Solving A\b in parallel


#1

I have an access to a large shared-memory machine. It has memory in the order of TB, and has 64 CPU cores.

If I want to perform A\b for a square matrix A and column vector b on this shared-memory machine using multiple CPU cores, what is the workflow? A is stored in Julia’s sparse matrix format.


#2

Did A\b not work? What kind of matrix is A? How sparse is it? Is it symmetric positive definite? Non-symmetric?


#3

A\b works, but how do we make sure it runs on N CPU cores?


#4

Check htop. You’ll see that it’s already multithreaded.


#5

So you mean I don’t need to do something like julia -np N scriptname.jl to make A\b in scriptname.jl use N CPU cores?


#6

In fact, don’t do that.

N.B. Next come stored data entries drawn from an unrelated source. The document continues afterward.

O 9.392 8.277 8.714
Zn 0.572 3.819 8.754
O 1.442 9.193 8.844
O 3.436 7.005 8.892
O 2.502 4.249 9.003
Zn 3.314 2.478 9.26
Ga 0.219 0.87 9.439
Zn 4.658 8.421 9.513
Zn 5.836 0.516 9.611
In 6.679 6.512 9.588
O 4.21 10.317 9.609
O 2.041 0.865 9.781
O 10.571 2.518 9.834
O 5.34 4.914 9.847
In 7.907 9.345 9.802
O 10.136 10.721 10.316
Zn 8.317 1.442 10.386
O 7.351 3.152 10.41
Ga 10.209 5.952 10.377
In 2.728 5.883 10.562
In 0.338 8.946 10.658
O 8.38 6.152 10.849
O 0.724 6.91 10.823
O 6.046 8.041 10.91
O 4.043 2.164 11.079
O 7.034 10.948 11.084
Zn 5.48 3.548 11.281
In 3.304 0.034 11.513
O 9.114 8.785 11.547
Zn 8.383 4.303 11.626
O 10.365 4.604 11.687
Zn 10.781 2.7 11.783
O 1.524 10.066 12.012
O 2.171 4.577 12.144
O 3.855 6.669 12.186
Zn 9.436 10.636 12.189
O 9.119 1.607 12.265
Zn 2.755 2.719 12.436
Zn 8.252 7.384 12.53
Ga 5.092 7.95 12.598
O 4.712 9.807 12.582
Zn 6.426 10.769 12.901
O 1.01 1.946 13.033
Zn 0.538 5.547 13.013
O 5.18 3.995 13.161
O 6.538 7.055 13.438
O 3.676 1.009 13.467
Zn 3.535 5.219 13.526
O 8.186 4.122 13.569
O 1.344 7.199 13.65
Zn 1.028 10.987 13.714
O 6.563 1.588 13.772
Ga 8.279 2.282 13.813
O 9.526 6.694 13.868
O 10.191 10.055 13.881
Zn 6.484 5.117 13.97
Zn 10.741 8.187 14.17
O 7.159 9.598 14.287
O 3.011 3.277 14.419
Zn 4.091 10.312 14.557
Hf 4.86 2.291 14.661
O 10.947 4.332 14.654
O 4.514 8.273 14.666
O 2.188 9.858 14.895
Hf 1.181 2.804 15.018
O 9.28 1.55 15.172
Hf 2.499 7.773 15.186
Hf 9.286 5.298 15.325
O 3.106 5.842 15.393
Hf 8.732 10.359 15.364
Hf 6.515 7.871 15.497
O 0.962 0.964 15.65
O 7.263 5.926 15.626
O 4.78 0.703 15.979
O 5.162 3.803 16.017
O 0.612 8.013 16.067
O 8.463 8.378 16.116
O 8.216 3.805 16.253
O 7.532 0.479 16.565
O 10.236 10.058 16.634
Hf 1.315 10.281 16.846
O 1.894 3.402 16.857
O 5.316 6.523 17
O 5.854 9.095 16.994
Hf 3.444 4.746 17.062
O 9.82 6.045 17.126
O 2.868 8.748 17.107
Hf 8.745 2.093 17.19
Hf 6.609 4.727 17.37
Hf 10.1 8.049 17.418
Relaxed structures from a DFT study of Al at the Σ11 (113)[1-10] symmetric tilt grain boundary in fcc Rh

They can include metastable forms and reference structures, such as a clean host or a free molecule. Learned potentials proposed many of the starting structures, and made any amorphous part.

A periodic cell (AlRh167), relaxed in r2SCAN with the first 21 atoms held:
168
Lattice="9.4061 4.4566 0 0 8.9132 0 0 0 27.7499" pbc="T T T"
Rh 1.344 3.24 0
Rh 4.031 3.24 0
Rh 6.719 3.24 0
Rh 0 7.696 0
Rh 2.687 7.696 0
Rh 5.375 7.696 0
Rh 8.062 7.696 0
Rh 0 1.211 1.266
Rh 1.344 5.667 1.266
Rh 4.031 5.668 1.266
Rh 6.719 5.668 1.266
Rh 2.687 10.124 1.266
Rh 5.375 10.124 1.266
Rh 8.062 10.124 1.266
Rh 0 1.211 26.484
Rh 1.344 5.667 26.484
Rh 4.031 5.668 26.484
Rh 6.719 5.668 26.484
Rh 2.687 10.124 26.484
Rh 5.375 10.124 26.484
Rh 8.062 10.124 26.484
Rh 2.686 3.65 2.326
Rh 5.373 3.651 2.327
Rh 1.342 8.106 2.327
Rh 4.03 8.106 2.326
Rh 6.717 8.108 2.327
Rh 9.404 8.107 2.326
Rh 8.06 12.562 2.326
Rh 1.343 1.629 3.507
Rh 2.687 6.085 3.508
Rh 5.376 6.087 3.51
Rh 8.061 6.086 3.507
Rh 4.031 10.543 3.507
Rh 6.716 10.544 3.51
Rh 9.405 10.542 3.508
Rh 1.342 4.053 4.647
Rh 4.029 4.054 4.646
Rh 6.717 4.053 4.646
Rh 2.686 8.509 4.646
Rh 5.373 8.51 4.646
Rh 8.062 8.511 4.645
Rh 9.405 12.966 4.646
Rh -0.001 2.029 5.79
Rh 2.683 2.029 5.79
Rh 1.341 6.485 5.793
Rh 4.029 6.485 5.792
Rh 6.719 6.486 5.796
Rh 5.369 10.943 5.796
Rh 8.059 10.942 5.792
Rh 2.685 4.46 6.941
Rh 5.374 4.462 6.939
Rh 8.063 4.46 6.935
Rh 1.342 8.919 6.942
Rh 4.027 8.917 6.935
Rh 6.716 8.918 6.938
Rh 9.404 8.917 6.941
Rh 1.343 2.44 8.091
Rh 4.038 2.435 8.073
Rh 2.688 6.892 8.085
Rh 5.374 6.891 8.085
Rh 8.053 6.891 8.072
Rh 6.717 11.348 8.085
Rh 9.403 11.349 8.085
Rh 0.002 0.418 9.231
Rh 1.342 4.872 9.242
Rh 4.028 4.869 9.233
Rh 6.718 4.865 9.234
Rh 2.681 9.331 9.231
Rh 5.371 9.322 9.234
Rh 8.062 9.325 9.233
Rh 0.005 2.839 10.368
Rh 2.678 2.839 10.368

Adding processes sets the number of BLAS threads to 1, which is what you don’t want.


#7

You can also try out https://github.com/JuliaSparse/Pardiso.jl/. I’ve gotten significantly higher performance with it than with the solvers coming with julia on high core machines.


#8

To clarify what is only really implied here, and please correct me if I’m wrong: linear algebra ops are automatically parallel if you have BLAS set up right (run versioninfo() and look for libopenblas). BLAS operations use a different kind of parallel computing than Julia native parallel as described in the parallel doc


#9

Solving a sparse linear system will not use BLAS directly, although it is likely used by the sparse solver.


#10

@kristoffer.carlsson, I am testing Pardiso.jl, but the performance enhancement with the number of CPU cores is a bit disappointing. The same problem is solved in about 40 seconds with 2 cores, and about 30 seconds with 16 cores. Is this typical, or you think something is wrong?


#11

How big is the matrix?


#12

It is million by million.

Also, do you have an example with set_solver!(ps, ITERATIVE_SOLVER)? I am solving a system with slowly evolving matrix, so I would like to perform factorization only once by using ITERATIVE_SOLVER, but not sure where to call this. Don’t see a good example in the PARDISO documentation, either.